County supports transportation idea
Douglas Commissioners agreed to support the designation of the Tahoe Basin as a Metropolitan Planning Organization provided the Tahoe Regional Planning Agency plays by their rules.
Commissioners, after dragging authority members before the board for a third time this year, gave the county’s engineering staff a laundry list of conditions for Douglas support.
The conditions include streamlining the new process, no significant increases in costs due to new staff or planning, the money raised by the Tahoe Metropolitan Planning Organization must be used for engineering or implementation of projects, the Tahoe Transportation District would serve as the Tahoe Transportation Commission with an exception of a few additional members, no formation of a separate citizens committee, and the TTD and TTC may only have one technical advisory committee.
“If we’re going to support it, it must follow these guidelines,” Commissioner Don Miner said.
Under conditions which Jim Baetge, TRPA executive director, and the commission agreed upon, the TMPO would consist of the TRPA’s voting members plus a voting member from the U.S. Forest Service.
Eric Teitelman, county engineer, told the commission a Forest Service member was necessary on the board to access specific federal funds.
Lastly, Commissioner Steve Weissinger, who currently serves on the TTD board, insisted only one technical advisory committee serve the two transportation organizations.
After the discussion, Miner suggested there were at least 74 different acronyms for Tahoe transportation.
“I’ve got some four-letter words for those three-letter acronyms,” Commissioner Bernie Curtis said.
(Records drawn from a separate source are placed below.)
11.53], [5.64, 11.93, 12.69], [7.52, 10.85, 15.95], [5.64, 11.93, 17.11], [5.64, 11.93, 19.54], [7.52, 10.85, 20.7], [5.64, 11.93, 23.96], [7.51, 10.85, 25.12], [7.49, 10.84, 27.56], [5.64, 11.91, 28.77], [1.71, 7.46, 52.56], [7.14, 7.7, 51.8], [7.15, 9.86, 51.17], [0.13, 7.11, 49.81], [6.55, 10.55, 49.11], [6.52, 8.41, 48.38], [1.7, 7.47, 47.06], [7.09, 7.76, 46.33], [7.11, 9.91, 45.6], [0.13, 7.12, 44.26], [6.55, 10.55, 43.53], [6.53, 8.4, 42.8], [1.7, 7.47, 41.47], [7.09, 7.76, 40.74], [7.11, 9.91, 40.01], [0.13, 7.12, 38.67], [6.55, 10.55, 37.94], [6.53, 8.4, 37.21], [1.66, 7.49, 35.9], [7.04, 7.79, 35.14], [7.16, 9.97, 34.45], [0.06, 7.13, 33.04], [6.88, 10.72, 32.46], [6.27, 8.71, 32.02], [3.86, 9.32, 52.56], [1.78, 9.56, 51.8], [1.78, 11.72, 51.17], [2.28, 8.97, 49.81], [1.18, 12.41, 49.11], [1.16, 10.27, 48.38], [3.85, 9.33, 47.06], [1.72, 9.62, 46.33], [1.74, 11.77, 45.6], [2.28, 8.98, 44.26], [1.18, 12.41, 43.53], [1.16, 10.26, 42.8], [3.85, 9.33, 41.47], [1.72, 9.62, 40.74], [1.74, 11.77, 40.01], [2.28, 8.98, 38.67], [1.18, 12.41, 37.94], [1.16, 10.26, 37.21], [3.84, 9.33, 35.88], [1.72, 9.62, 35.17], [1.8, 11.78, 34.48], [2.23, 8.91, 33.1], [1.38, 12.43, 32.5], [1.34, 10.34, 31.65], [7.08, 5.6, 52.56], [5.0, 5.84, 51.8], [5.0, 8.0, 51.17], [5.5, 5.26, 49.81], [4.41, 8.69, 49.11], [4.38, 6.55, 48.38], [7.07, 5.61, 47.06], [4.94, 5.9, 46.33], [4.96, 8.05, 45.6], [5.5, 5.26, 44.26], [4.4, 8.69, 43.53], [4.38, 6.54, 42.8], [7.07, 5.61, 41.47], [4.94, 5.9, 40.74], [4.96, 8.05, 40.01], [5.5, 5.26, 38.67], [4.4, 8.69, 37.94], [4.38, 6.54, 37.21], [7.04, 5.64, 35.88], [4.91, 5.89, 35.17], [4.88, 8.0, 34.43], [5.46, 5.21, 33.08], [4.2, 8.41, 32.43], [4.19, 6.37, 31.68], [2.78, 1.88, 52.56], [0.7, 2.12, 51.8], [0.71, 4.28, 51.17], [1.21, 1.54, 49.81], [0.11, 4.97, 49.11], [0.08, 2.84, 48.38], [2.78, 1.9, 47.06], [0.65, 2.18, 46.33], [0.67, 4.33, 45.6], [1.2, 1.54, 44.26], [0.11, 4.97, 43.53], [0.09, 2.82, 42.8], [2.78, 1.9, 41.47], [0.65, 2.18, 40.74], [0.67, 4.33, 40.01], [1.2, 1.54, 38.67], [0.11, 4.97, 37.94], [0.09, 2.82, 37.21], [2.77, 1.9, 35.89], [0.66, 2.2, 35.17], [0.65, 4.34, 34.46], [1.31, 1.52, 33.1], [0.1, 4.94, 32.48], [0.09, 2.87, 31.8], [4.93, 3.74, 52.56], [2.85, 3.98, 51.8], [2.85, 6.14, 51.17], [3.36, 3.4, 49.81], [2.26, 6.83, 49.11], [2.23, 4.69, 48.38], [4.92, 3.75, 47.06], [2.79, 4.04, 46.33], [2.81, 6.19, 45.6], [3.35, 3.4, 44.26], [2.26, 6.83, 43.53], [2.24, 4.68, 42.8], [4.92, 3.75, 41.47], [2.79, 4.04, 40.74], [2.81, 6.19, 40.01], [3.35, 3.4, 38.67], [2.26, 6.83, 37.94], [2.24, 4.68, 37.21], [4.91, 3.77, 35.89], [2.78, 4.03, 35.17], [2.75, 6.17, 34.48], [3.39, 3.33, 33.11], [2.14, 6.72, 32.51], [2.23, 4.67, 31.73], [0.64, 0.02, 52.56], [6.07, 0.26, 51.8], [6.07, 2.42, 51.17], [6.58, 12.69, 49.81], [5.48, 3.11, 49.11], [5.45, 0.98, 48.38], [0.63, 0.04, 47.06], [6.02, 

6 that grew an oxide or a nitride, it grew no metal, but nothing else either. For 7 precursors, its temperatures of decomposition were a mean 226 K from the published ones (43% of the absolute temperature; +162 K with its sign), or 123 K (24%; +37 K) if their carbon can become graphite, against 85 K for guessing their median. Many of the published ones are only upper bounds, and one is disputed. On the old cases, which are no test of the changes, it grew the metal in 19 of the 24 that did (RPBE in 4, and rev-vdW-DF2 in 1 if every adsorbate crowds every other), and wrongly in 3 of the 11 that didn't. It was off by 78 K (16%; +58 K) in 18 lowest reported temperatures of growth, against 47 K for guessing, and by 267 K (50%; +255 K) in 8 of decomposition, or 126 K (24%; +37 K) with graphite, against 86 K. Temperatures outside 50 to 650 °C count as those ends, and without graphite 9 of the 15 precursors didn't decompose below 650 °C. Most of the processes that grew the metal burn the ligands of Ru, Rh or Ir, and none confirms the model's growth from a chloride, or of a silicide or an aluminide.", "Against the tabulated enthalpies of 26 whole reactions of 12 precursors (halides, carbonyls and RuO₄), for each molecule of precursor, the mean absolute error was 1.57 eV (47% of the mean size) in rev-vdW-DF2, 1.59 (47%) in r²SCAN+rVV10, 1.94 (57%) in optB88-vdW and 1.76 (52%) in RPBE. Every one was too far uphill in every method, so the methods' spread doesn't show this error. VASP repeated three of them in all but RPBE, and was a further 0.05 to 0.36 eV uphill (2% to 13% of the error). In rev-vdW-DF2, 93 differences between them of over 0.3 eV (5.1 on average) were 15% off, and 95% had the right sign. So rev-vdW-DF2 missed our pass mark (0.5 eV and 15%). For 3 that burn two precursors' ligands, the mean absolute error was 5.53 eV (8.9% of the mean size) in rev-vdW-DF2, 4.46 (7.1%) in r²SCAN+rVV10, 5.67 (9.1%) in optB88-vdW and 4.88 (7.8%) in RPBE. So rev-vdW-DF2 missed our pass mark (the same).", 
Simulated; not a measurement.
{"material": "amorphous SiO₂/largely crystalline HfO₂ with an oxide layer of Bi", "family": "dipole layers between amorphous silica and largely crystalline hafnia", "design": {"dopant": "Bi", "codopant": null, "share": 50}, "added_cations_1e14_per_cm2": {"Bi": 7.26}, "method": "Learned potentials made this structure. NEP89 quenched the two films, and PET-MAD relaxed them, and then, with every mass set to 25 u, melted the middle of the stack at 5000 K, held it at 3200 K for 4.5 ps, cooled it to 1400 K in 9 ps and then to 100 K, and relaxed it. r²SCAN at 500 eV (PAW, Γ point, dipole correction) then relaxed it for up to 12 steps, towards 0.12 eV/Å. Atoms tagged 0 stayed where the potentials put them, and those tagged 2 moved as one body. The undoped stacks' and crystalline oxides' values were calculated beforehand in the DFT code, with the same PAW files. A threshold shift is the vacuum step of a blank, which is the same stack with a layer of HfO₂, less this stack's.", "check_against_measurements": "This method missed its check: for six elements, differences between mean shifts were 0.32 V off, where 0.25 was allowed and predicting no change gives 0.44. That supports a large change's direction, and not its size. The other quantities are unchecked. No measured shift was compared for Bi.", "limits": "There is no silicon channel, gate metal or fixed charge, and the layer was put at the interface by hand. The potentials have no explicit long-range electrostatics. PET-MAD's energies favour large dipoles more than r²SCAN's do, so it probably exaggerates differences between layers. The slab's free faces can set its gap. The melt's height is fixed by an assumed volume for each oxide, which the added thickness mostly repeats.", "note": "This is one small glass. Its step scatters from glass to glass by 0.6 to 1.2 V, depending on the layer, so only the mean of many is a prediction. A state's shares are as the DFT code divides it among the atoms, and another division would give other shares.", "zero_of_the_shifts": "The blank only adds HfO₂ to HfO₂, which should shift nothing, yet its vacuum step lies 0.26 ± 0.05 V from that of the stack with no layer, for an unknown cause. So the zero of these shifts is unsure by about that much, and those from the blank were mostly more negative than the measured ones.", "threshold_shift_of_all_cells_V": {"mean": -0.673, "standard_error": 0.064, "cells": 128, "mean_from_the_stack_with_no_layer": -0.408}, "r2SCAN": {"vacuum_step_hafnia_less_silica_eV": -0.912, "slab_gap_eV": 3.507, "highest_filled_state_shares": {"Si": 0.0, "O": 0.95, "Hf": 0.04, "Bi": 0.01}, "lowest_empty_state_shares": {"Si": 0.01, "O": 0.42, "Hf": 0.04, "Bi": 0.53}, "threshold_shift_V": -0.883, "largest_force_left_eV_per_angstrom": 0.109, "dopants": {"Bi": {"effective_coordination_number": 3.47, "oxygen_bond_angstrom": 2.147, "share_of_its_oxygens_on_Si": 0.39, "share_of_its_oxygens_on_Hf": 0.57}}, "Si_O_Si_bridges": 42, "oxygens_on_one_Si": 12, "O_O_bonds": 0}, "structure_from_the_learned_potentials": {"cell_angstrom": [10.5, 10.5, 30.0], "elements": "Si O O Si O O Si O O O O O O O O O O O Si Si O Si O O O O Si Si O O Si O O Si Si O Si O Si Si O O O O Si Si O O O O O O O Si Si O O O Si Si Si O O Si O O O Si O O O Si O O O O Hf O O O O Hf O O O O Hf O O O O O O Hf O Hf O O Hf O O O O Hf Hf Hf Hf Hf O Hf Hf Hf Hf O Hf Hf Hf O Hf O O O O Hf O Hf O O O O O O O O O O Hf O O Hf O Hf O O Bi O Bi O O O O Bi O O Bi O Bi Bi O Bi O O O Bi", "tags": "00100110100011011001000010011011101100100111100001101101110010010111010111121121111211222212122221221222112121112122112211122111221212221122211211111111111111111111", "positions_angstrom": [[9.808, 4.388, 6.211], [6.827, 3.411, 8.005], [9.636, 6.86, 12.297], [0.954, 9.727, 6.658], [6.502, 7.398, 5.662], [4.812, 6.749, 10.177], [2.95, 4.467, 9.378], [2.878, 5.903, 8.567], [8.565, 7.51, 10.004], [0.759, 0.532, 5.672], [5.803, 4.938, 6.214], [9.678, 7.114, 7.666], [4.791, 6.005, 12.811], [3.92, 1.505, 16.291], [9.866, 4.404, 7.826], [3.007, 8.367, 9.334], [9.933, 0.643, 12.269], [4.779, 7.23, 7.499], [6.358, 0.833, 6.646], [8.605, 0.778, 11.366], [8.28, 4.0, 5.816], [10.03, 7.358, 6.103], [0.396, 3.266, 5.718], [7.738, 0.859, 7.545], [6.539, 4.074, 10.434], [0.888, 8.255, 5.977], [6.811, 3.658, 6.408], [9.973, 7.1, 10.74], [2.394, 9.815, 11.416], [4.859, 0.7, 7.362], [10.447, 4.375, 9.32], [2.736, 7.238, 11.705], [7.915, 2.207, 11.717], [3.263, 0.778, 7.797], [5.823, 3.204, 9.253], [3.277, 4.765, 10.958], [3.914, 7.117, 8.842], [10.159, 9.804, 7.68], [2.887, 0.826, 11.092], [6.037, 6.415, 6.857], [4.265, 3.652, 8.824], [3.081, 9.735, 17.109], [5.991, 1.665, 9.637], [1.48, 3.772, 9.28], [3.945, 6.152, 11.459], [0.844, 1.93, 6.523], [7.196, 6.24, 8.016], [6.655, 10.052, 5.665], [10.175, 5.834, 5.536], [4.359, 0.926, 11.77], [0.128, 5.824, 10.02], [2.39, 1.992, 7.086], [0.553, 8.274, 10.551], [0.584, 1.621, 12.919], [7.415, 8.677, 6.059], [7.417, 10.219, 11.696], [9.284, 3.684, 10.205], [3.106, 0.924, 9.435], [9.21, 0.554, 8.192], [8.287, 7.394, 8.434], [4.381, 0.214, 17.158], [6.299, 2.237, 5.802], [8.869, 8.301, 5.415], [2.145, 8.408, 10.734], [10.222, 1.77, 7.723], [8.033, 4.79, 12.351], [1.779, 1.781, 11.768], [7.96, 3.708, 11.159], [7.6, 8.695, 7.702], [9.024, 0.55, 9.792], [2.43, 9.941, 7.326], [8.581, 6.024, 13.21], [6.399, 2.778, 20.565], [1.039, 0.195, 18.914], [6.234, 5.556, 20.834], [6.286, 9.053, 24.574], [8.108, 1.704, 17.131], [8.286, 5.783, 18.911], [2.788, 9.056, 24.576], [7.664, 0.619, 18.803], [9.54, 0.093, 17.06], [9.977, 9.136, 18.569], [9.83, 2.873, 20.649], [4.533, 6.65, 22.571], [0.008, 3.095, 13.254], [7.967, 8.48, 18.814], [4.531, 2.652, 24.147], [9.784, 6.614, 24.532], [1.034, 9.375, 22.762], [2.784, 3.801, 24.585], [2.828, 8.046, 20.793], [6.282, 1.36, 24.518], [4.288, 5.804, 18.809], [2.785, 10.49, 23.042], [1.027, 1.405, 22.562], [6.286, 10.491, 23.045], [4.53, 1.4, 22.562], [3.246, 4.414, 16.859], [9.786, 10.494, 23.048], [9.786, 9.058, 24.58], [9.848, 5.545, 20.9], [4.536, 9.373, 22.756], [8.035, 1.404, 22.566], [4.536, 7.906, 24.152], [0.961, 1.594, 20.417], [8.167, 1.677, 20.479], [1.032, 2.652, 24.152], [2.739, 4.171, 19.263], [6.279, 3.801, 24.575], [1.111, 6.908, 20.466], [8.109, 7.056, 20.467], [9.96, 4.372, 19.137], [8.037, 7.907, 24.153], [9.878, 8.06, 20.421], [6.283, 5.241, 23.051], [2.783, 5.242, 23.058], [4.578, 6.988, 20.501], [1.07, 2.994, 18.771], [1.035, 7.909, 24.157], [9.783, 1.362, 24.523], [1.318, 8.181, 18.807], [4.556, 8.399, 18.925], [7.425, 6.991, 13.797], [9.785, 5.244, 23.059], [8.038, 6.653, 22.57], [2.769, 9.486, 19.268], [9.725, 0.328, 20.867], [9.691, 2.404, 15.988], [8.035, 4.127, 22.765], [8.039, 9.375, 22.76], [2.841, 5.464, 20.919], [2.785, 6.614, 24.528], [6.185, 0.252, 20.876], [2.78, 1.359, 24.513], [1.034, 4.128, 22.77], [6.288, 6.611, 24.523], [6.292, 9.562, 19.168], [2.711, 2.757, 20.731], [4.53, 4.124, 22.76], [8.033, 2.655, 24.152], [9.782, 3.804, 24.584], [4.531, 1.733, 20.49], [4.445, 3.123, 18.967], [1.031, 6.655, 22.574], [4.684, 3.299, 15.637], [9.974, 7.841, 17.07], [3.455, 6.568, 17.016], [9.808, 4.866, 17.072], [1.175, 5.548, 18.966], [8.407, 2.977, 18.625], [1.157, 0.91, 14.268], [0.905, 0.984, 16.394], [6.33, 8.082, 20.684], [4.41, 0.503, 18.836], [6.301, 4.279, 19.03], [2.81, 0.264, 20.893], [5.691, 10.364, 10.519], [8.509, 6.477, 16.746], [5.152, 6.386, 15.753], [5.475, 7.542, 14.046], [9.316, 5.532, 14.576], [5.876, 10.124, 17.013], [6.52, 2.797, 16.55], [0.253, 4.092, 15.158]]}, "structure_after_r2SCAN": {"cell_angstrom": [10.5, 10.5, 30.0], "elements": "Si O O Si O O Si O O O O O O O O O O O Si Si O Si O O O O Si Si O O Si O O Si Si O Si O Si Si O O O O Si Si O O O O O O O Si Si O O O Si Si Si O O Si O O O Si O O O Si O O O O Hf O O O O Hf O O O O Hf O O O O O O Hf O Hf O O Hf O O O O Hf Hf Hf Hf Hf O Hf Hf Hf Hf O Hf Hf Hf O Hf O O O O Hf O Hf O O O O O O O O O O Hf O O Hf O Hf O O Bi O Bi O O O O Bi O O Bi O Bi Bi O Bi O O O Bi", "tags": "00100110100011011001000010011011101100100111100001101101110010010111010111121121111211222212122221221222112121112122112211122111221212221122211211111111111111111111", "positions_angstrom": [[9.808, 4.388, 6.211], [6.827, 3.411, 8.005], [9.784, 6.904, 12.248], [0.954, 9.727, 6.658], [6.502, 7.398, 5.662], [4.834, 6.747, 10.154], [2.965, 4.478, 9.396], [2.878, 5.903, 8.567], [8.587, 7.524, 9.998], [0.759, 0.532, 5.672], [5.803, 4.938, 6.214], [9.678, 7.114, 7.666], [4.868, 6.086, 12.79], [4.362, 1.036, 15.95], [9.866, 4.404, 7.826], [3.059, 8.4, 9.32], [9.986, 0.558, 12.212], [4.779, 7.23, 7.499], [6.358, 0.833, 6.646], [8.628, 0.747, 11.366], [8.28, 4.0, 5.816], [10.03, 7.358, 6.103], [0.396, 3.266, 5.718], [7.738, 0.859, 7.545], [6.581, 4.052, 10.442], [0.888, 8.255, 5.977], [6.811, 3.658, 6.408], [10.025, 7.12, 10.681], [2.406, 9.82, 11.403], [4.859, 0.7, 7.362], [10.472, 4.351, 9.307], [2.754, 7.246, 11.672], [7.96, 2.188, 11.729], [3.263, 0.778, 7.797], [5.831, 3.21, 9.26], [3.314, 4.784, 10.971], [3.914, 7.117, 8.842], [10.159, 9.804, 7.68], [2.926, 0.81, 11.052], [6.037, 6.415, 6.857], [4.265, 3.652, 8.824], [3.569, 9.234, 16.773], [5.988, 1.667, 9.636], [1.506, 3.768, 9.274], [3.991, 6.181, 11.465], [0.844, 1.93, 6.523], [7.196, 6.24, 8.016], [6.655, 10.052, 5.665], [10.175, 5.834, 5.536], [4.388, 0.906, 11.748], [0.123, 5.805, 9.988], [2.39, 1.992, 7.086], [0.602, 8.282, 10.428], [0.669, 1.548, 12.78], [7.415, 8.677, 6.059], [7.427, 10.208, 11.712], [9.332, 3.603, 10.168], [3.166, 0.898, 9.416], [9.21, 0.554, 8.192], [8.287, 7.394, 8.434], [4.845, -0.26, 16.81], [6.299, 2.237, 5.802], [8.869, 8.301, 5.415], [2.178, 8.417, 10.705], [10.222, 1.77, 7.723], [8.177, 4.806, 12.268], [1.793, 1.808, 11.582], [8.023, 3.68, 11.134], [7.6, 8.695, 7.702], [8.999, 0.528, 9.782], [2.43, 9.941, 7.326], [8.808, 5.982, 13.155], [6.854, 2.357, 20.255], [1.518, -0.248, 18.6], [6.659, 5.123, 20.508], [6.753, 8.634, 24.248], [8.554, 1.295, 16.82], [8.719, 5.354, 18.664], [3.255, 8.637, 24.25], [8.091, 0.194, 18.468], [10.023, -0.268, 16.768], [10.459, 8.724, 18.237], [10.29, 2.446, 20.325], [5.0, 6.232, 22.246], [0.032, 2.988, 13.131], [8.441, 8.049, 18.477], [4.998, 2.234, 23.822], [10.251, 6.196, 24.207], [1.502, 8.956, 22.437], [3.251, 3.382, 24.26], [3.284, 7.62, 20.471], [6.749, 0.941, 24.193], [4.652, 5.381, 18.492], [3.252, 10.071, 22.717], [1.494, 0.986, 22.237], [6.754, 10.072, 22.72], [4.997, 0.981, 22.237], [3.662, 3.942, 16.552], [10.253, 10.076, 22.723], [10.253, 8.639, 24.255], [10.33, 5.124, 20.584], [5.002, 8.954, 22.431], [8.502, 0.985, 22.241], [5.003, 7.488, 23.827], [1.417, 1.162, 20.096], [8.615, 1.249, 20.152], [1.499, 2.234, 23.827], [3.186, 3.717, 18.939], [6.746, 3.382, 24.25], [1.577, 6.468, 20.141], [8.585, 6.658, 20.173], [10.39, 3.952, 18.832], [8.504, 7.488, 23.828], [10.357, 7.648, 20.09], [6.75, 4.822, 22.726], [3.25, 4.823, 22.733], [5.031, 6.554, 20.183], [1.507, 2.537, 18.418], [1.502, 7.49, 23.832], [10.25, 0.943, 24.198], [1.791, 7.727, 18.465], [5.025, 7.955, 18.624], [7.672, 6.907, 13.828], [10.252, 4.826, 22.734], [8.505, 6.234, 22.245], [3.239, 9.04, 18.942], [10.179, -0.099, 20.532], [10.167, 2.108, 15.82], [8.502, 3.708, 22.44], [8.506, 8.957, 22.435], [3.287, 5.032, 20.599], [3.252, 6.195, 24.203], [6.64, -0.183, 20.544], [3.248, 0.94, 24.188], [1.501, 3.709, 22.445], [6.755, 6.192, 24.198], [6.751, 9.119, 18.842], [3.158, 2.318, 20.405], [4.997, 3.705, 22.435], [8.5, 2.236, 23.827], [10.249, 3.385, 24.259], [4.993, 1.287, 20.162], [4.903, 2.683, 18.655], [1.498, 6.237, 22.249], [5.112, 2.851, 15.326], [10.405, 7.462, 16.725], [3.732, 6.131, 16.747], [10.128, 4.529, 16.802], [1.622, 5.1, 18.628], [8.83, 2.56, 18.33], [1.445, 0.858, 14.022], [1.348, 0.718, 16.163], [6.802, 7.658, 20.36], [4.896, 0.059, 18.476], [6.746, 3.857, 18.711], [3.301, -0.169, 20.555], [5.722, 10.356, 10.499], [8.832, 6.197, 16.52], [5.508, 6.154, 15.629], [5.736, 7.512, 14.098], [9.649, 5.417, 14.418], [6.326, 9.62, 16.633], [6.949, 2.328, 16.224], [0.591, 3.903, 14.966]]}, "run_times": ["melt and quench of 2 cells with the learned potential PET-MAD, 64 runs (164 atoms): 2,056 to 6,137 s each on 4 vCPUs (AMD EPYC, Intel Xeon).", "r²SCAN relaxation, 128 runs (164 atoms): 102 to 1,683 s each on 16 vCPUs (AMD EPYC, Intel Xeon).", "HSE06 single point, 4 runs (164 atoms): 392 to 1,036 s each on 16 vCPUs (AMD EPYC, Intel Xeon)."]}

Teitelman will take the Douglas demands to the next TMPO steering committee meeting later this month.
Should the committee not adhere to the conditions, Teitelman will bring the issue before the commission for a fourth time at the Oct. 1 meeting.
Baetge told the commission without the TMPO, the basin’s governmental entities would never be able to implement the 10-year goals outlined in last summer’s Presidential Summit.
The MPO designation would, according to Baetge, allow Tahoe to compete with Western urban centers, such as San Francisco and Los Angeles, for federal dollars. He said the basin would certainly get more funding as a MPO, but, how much more would depend on the success the MPO in competition.
The MPO designation would also give the California side of the basin $188,000 in air quality funds each year and $250,000 to Nevada for air quality mitigation, according to Baetge.
“I feel like committing to this is a little bit like jumping off a cliff,” said Commission Chairman Jacques Etchegoyhen. “Only I don’t know if it’s two feet down or 100.”